PROBLEM TO SOLVE ::
Every line below that carries the word "parameter" needs to be copied.

=== Section Start ===

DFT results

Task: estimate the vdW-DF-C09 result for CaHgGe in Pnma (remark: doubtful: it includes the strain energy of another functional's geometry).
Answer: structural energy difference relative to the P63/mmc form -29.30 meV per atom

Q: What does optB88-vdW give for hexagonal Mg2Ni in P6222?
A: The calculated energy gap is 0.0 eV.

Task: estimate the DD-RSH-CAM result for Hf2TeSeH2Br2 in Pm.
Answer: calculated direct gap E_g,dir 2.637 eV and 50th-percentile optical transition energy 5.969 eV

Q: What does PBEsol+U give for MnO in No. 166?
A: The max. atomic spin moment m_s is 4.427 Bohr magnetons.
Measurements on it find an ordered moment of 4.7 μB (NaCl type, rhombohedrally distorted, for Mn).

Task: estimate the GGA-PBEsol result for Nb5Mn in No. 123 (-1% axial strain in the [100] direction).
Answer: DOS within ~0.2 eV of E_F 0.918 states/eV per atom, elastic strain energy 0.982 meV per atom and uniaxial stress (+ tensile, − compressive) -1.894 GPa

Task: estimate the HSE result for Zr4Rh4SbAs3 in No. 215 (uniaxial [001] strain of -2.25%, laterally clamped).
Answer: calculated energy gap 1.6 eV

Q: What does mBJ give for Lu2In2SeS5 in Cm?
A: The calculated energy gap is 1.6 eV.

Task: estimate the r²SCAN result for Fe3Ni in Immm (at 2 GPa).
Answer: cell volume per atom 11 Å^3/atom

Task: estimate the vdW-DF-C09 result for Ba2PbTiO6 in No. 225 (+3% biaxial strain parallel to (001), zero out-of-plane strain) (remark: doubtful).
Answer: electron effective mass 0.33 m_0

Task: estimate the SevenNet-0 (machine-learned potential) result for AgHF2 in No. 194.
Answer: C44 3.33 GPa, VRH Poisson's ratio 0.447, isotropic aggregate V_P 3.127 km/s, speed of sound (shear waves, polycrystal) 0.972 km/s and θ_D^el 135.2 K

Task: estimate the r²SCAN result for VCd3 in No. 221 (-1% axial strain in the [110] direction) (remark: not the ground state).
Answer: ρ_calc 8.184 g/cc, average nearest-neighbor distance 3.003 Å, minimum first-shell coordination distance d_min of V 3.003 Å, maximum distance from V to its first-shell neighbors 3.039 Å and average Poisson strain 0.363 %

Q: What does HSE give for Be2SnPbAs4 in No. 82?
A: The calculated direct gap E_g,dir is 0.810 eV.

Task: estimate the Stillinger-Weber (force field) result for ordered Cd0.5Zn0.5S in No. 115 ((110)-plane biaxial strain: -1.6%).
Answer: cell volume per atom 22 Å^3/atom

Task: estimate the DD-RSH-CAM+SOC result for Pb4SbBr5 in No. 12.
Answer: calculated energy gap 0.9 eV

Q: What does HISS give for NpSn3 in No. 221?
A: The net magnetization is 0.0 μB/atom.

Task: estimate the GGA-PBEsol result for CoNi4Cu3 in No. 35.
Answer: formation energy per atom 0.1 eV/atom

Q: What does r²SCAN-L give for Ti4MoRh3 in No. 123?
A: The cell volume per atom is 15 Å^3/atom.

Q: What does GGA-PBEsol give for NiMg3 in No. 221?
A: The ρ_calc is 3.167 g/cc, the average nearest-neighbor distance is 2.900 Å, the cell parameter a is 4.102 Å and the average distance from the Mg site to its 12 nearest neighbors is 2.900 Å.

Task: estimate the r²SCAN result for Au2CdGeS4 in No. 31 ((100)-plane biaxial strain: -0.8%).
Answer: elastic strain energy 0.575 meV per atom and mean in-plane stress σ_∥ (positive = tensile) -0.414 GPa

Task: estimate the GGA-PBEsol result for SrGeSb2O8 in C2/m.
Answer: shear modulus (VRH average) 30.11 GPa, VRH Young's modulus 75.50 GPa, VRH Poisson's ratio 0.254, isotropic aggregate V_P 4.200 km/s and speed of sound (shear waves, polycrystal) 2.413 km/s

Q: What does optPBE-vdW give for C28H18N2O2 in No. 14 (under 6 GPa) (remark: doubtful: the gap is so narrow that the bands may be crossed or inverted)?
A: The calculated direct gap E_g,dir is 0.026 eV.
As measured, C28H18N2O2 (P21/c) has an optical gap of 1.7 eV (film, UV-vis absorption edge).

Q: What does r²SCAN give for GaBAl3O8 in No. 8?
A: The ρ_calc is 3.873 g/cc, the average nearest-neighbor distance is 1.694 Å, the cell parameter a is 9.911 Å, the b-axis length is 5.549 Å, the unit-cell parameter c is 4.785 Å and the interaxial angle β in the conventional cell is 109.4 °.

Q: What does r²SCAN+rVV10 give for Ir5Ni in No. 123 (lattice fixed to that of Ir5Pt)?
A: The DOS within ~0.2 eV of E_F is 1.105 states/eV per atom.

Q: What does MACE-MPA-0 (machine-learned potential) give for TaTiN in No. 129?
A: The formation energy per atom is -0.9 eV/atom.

=== Section End ===
=== Section Start ===

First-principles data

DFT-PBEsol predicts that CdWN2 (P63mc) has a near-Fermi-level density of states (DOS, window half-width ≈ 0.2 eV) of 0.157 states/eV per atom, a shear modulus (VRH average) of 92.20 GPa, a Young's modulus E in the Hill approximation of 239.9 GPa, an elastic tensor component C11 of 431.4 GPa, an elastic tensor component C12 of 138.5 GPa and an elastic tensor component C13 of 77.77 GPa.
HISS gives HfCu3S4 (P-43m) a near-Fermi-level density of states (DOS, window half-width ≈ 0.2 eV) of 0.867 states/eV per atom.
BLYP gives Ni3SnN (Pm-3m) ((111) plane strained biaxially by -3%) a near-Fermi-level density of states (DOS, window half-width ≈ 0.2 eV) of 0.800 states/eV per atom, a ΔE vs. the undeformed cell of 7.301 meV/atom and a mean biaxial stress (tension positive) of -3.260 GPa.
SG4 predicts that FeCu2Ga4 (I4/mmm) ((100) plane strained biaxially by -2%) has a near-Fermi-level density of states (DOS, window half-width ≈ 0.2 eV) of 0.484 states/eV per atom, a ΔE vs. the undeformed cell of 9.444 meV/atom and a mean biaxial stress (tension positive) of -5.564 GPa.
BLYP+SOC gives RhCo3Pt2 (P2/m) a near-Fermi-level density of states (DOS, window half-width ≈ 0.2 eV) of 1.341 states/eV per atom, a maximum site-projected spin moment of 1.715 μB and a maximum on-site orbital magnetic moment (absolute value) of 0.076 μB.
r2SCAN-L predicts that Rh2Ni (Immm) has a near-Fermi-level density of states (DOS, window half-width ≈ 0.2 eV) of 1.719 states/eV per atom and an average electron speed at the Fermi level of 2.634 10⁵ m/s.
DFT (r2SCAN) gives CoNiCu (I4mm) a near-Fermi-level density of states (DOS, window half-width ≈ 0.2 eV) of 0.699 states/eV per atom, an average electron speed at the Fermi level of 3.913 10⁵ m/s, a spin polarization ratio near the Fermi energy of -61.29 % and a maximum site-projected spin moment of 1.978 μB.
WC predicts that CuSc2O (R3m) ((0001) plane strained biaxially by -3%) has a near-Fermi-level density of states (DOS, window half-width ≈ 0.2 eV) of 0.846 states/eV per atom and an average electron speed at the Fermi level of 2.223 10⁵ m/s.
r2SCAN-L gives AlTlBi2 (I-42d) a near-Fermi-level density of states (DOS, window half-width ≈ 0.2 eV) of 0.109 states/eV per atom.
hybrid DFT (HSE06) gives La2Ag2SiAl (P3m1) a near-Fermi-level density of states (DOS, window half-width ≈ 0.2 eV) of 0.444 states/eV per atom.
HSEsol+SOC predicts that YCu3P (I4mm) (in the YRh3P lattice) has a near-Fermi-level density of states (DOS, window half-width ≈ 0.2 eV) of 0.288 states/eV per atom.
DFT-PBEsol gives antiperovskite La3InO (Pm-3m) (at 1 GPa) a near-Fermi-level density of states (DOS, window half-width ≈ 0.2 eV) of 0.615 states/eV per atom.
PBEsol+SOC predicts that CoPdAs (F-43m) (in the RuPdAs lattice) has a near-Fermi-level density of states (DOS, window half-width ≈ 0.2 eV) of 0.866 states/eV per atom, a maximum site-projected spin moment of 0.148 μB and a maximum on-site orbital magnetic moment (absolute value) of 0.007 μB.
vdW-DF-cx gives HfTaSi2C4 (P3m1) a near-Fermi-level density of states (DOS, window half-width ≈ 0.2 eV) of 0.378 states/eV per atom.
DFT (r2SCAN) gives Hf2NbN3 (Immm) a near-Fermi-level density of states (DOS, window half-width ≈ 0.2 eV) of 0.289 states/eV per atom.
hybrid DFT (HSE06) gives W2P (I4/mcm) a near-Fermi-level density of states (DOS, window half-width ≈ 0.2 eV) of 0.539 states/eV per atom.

=== Section End ===

OUTPUT BELOW ::
A: The ρ_calc is 3.167 g/cc, the average nearest-neighbor distance is 2.900 Å, the cell parameter a is 4.102 Å and the average distance from the Mg site to its 12 nearest neighbors is 2.900 Å.
A: The ρ_calc is 3.873 g/cc, the average nearest-neighbor distance is 1.694 Å, the cell parameter a is 9.911 Å, the b-axis length is 5.549 Å, the unit-cell parameter c is 4.785 Å and the interaxial angle β in the conventional cell is 109.4 °.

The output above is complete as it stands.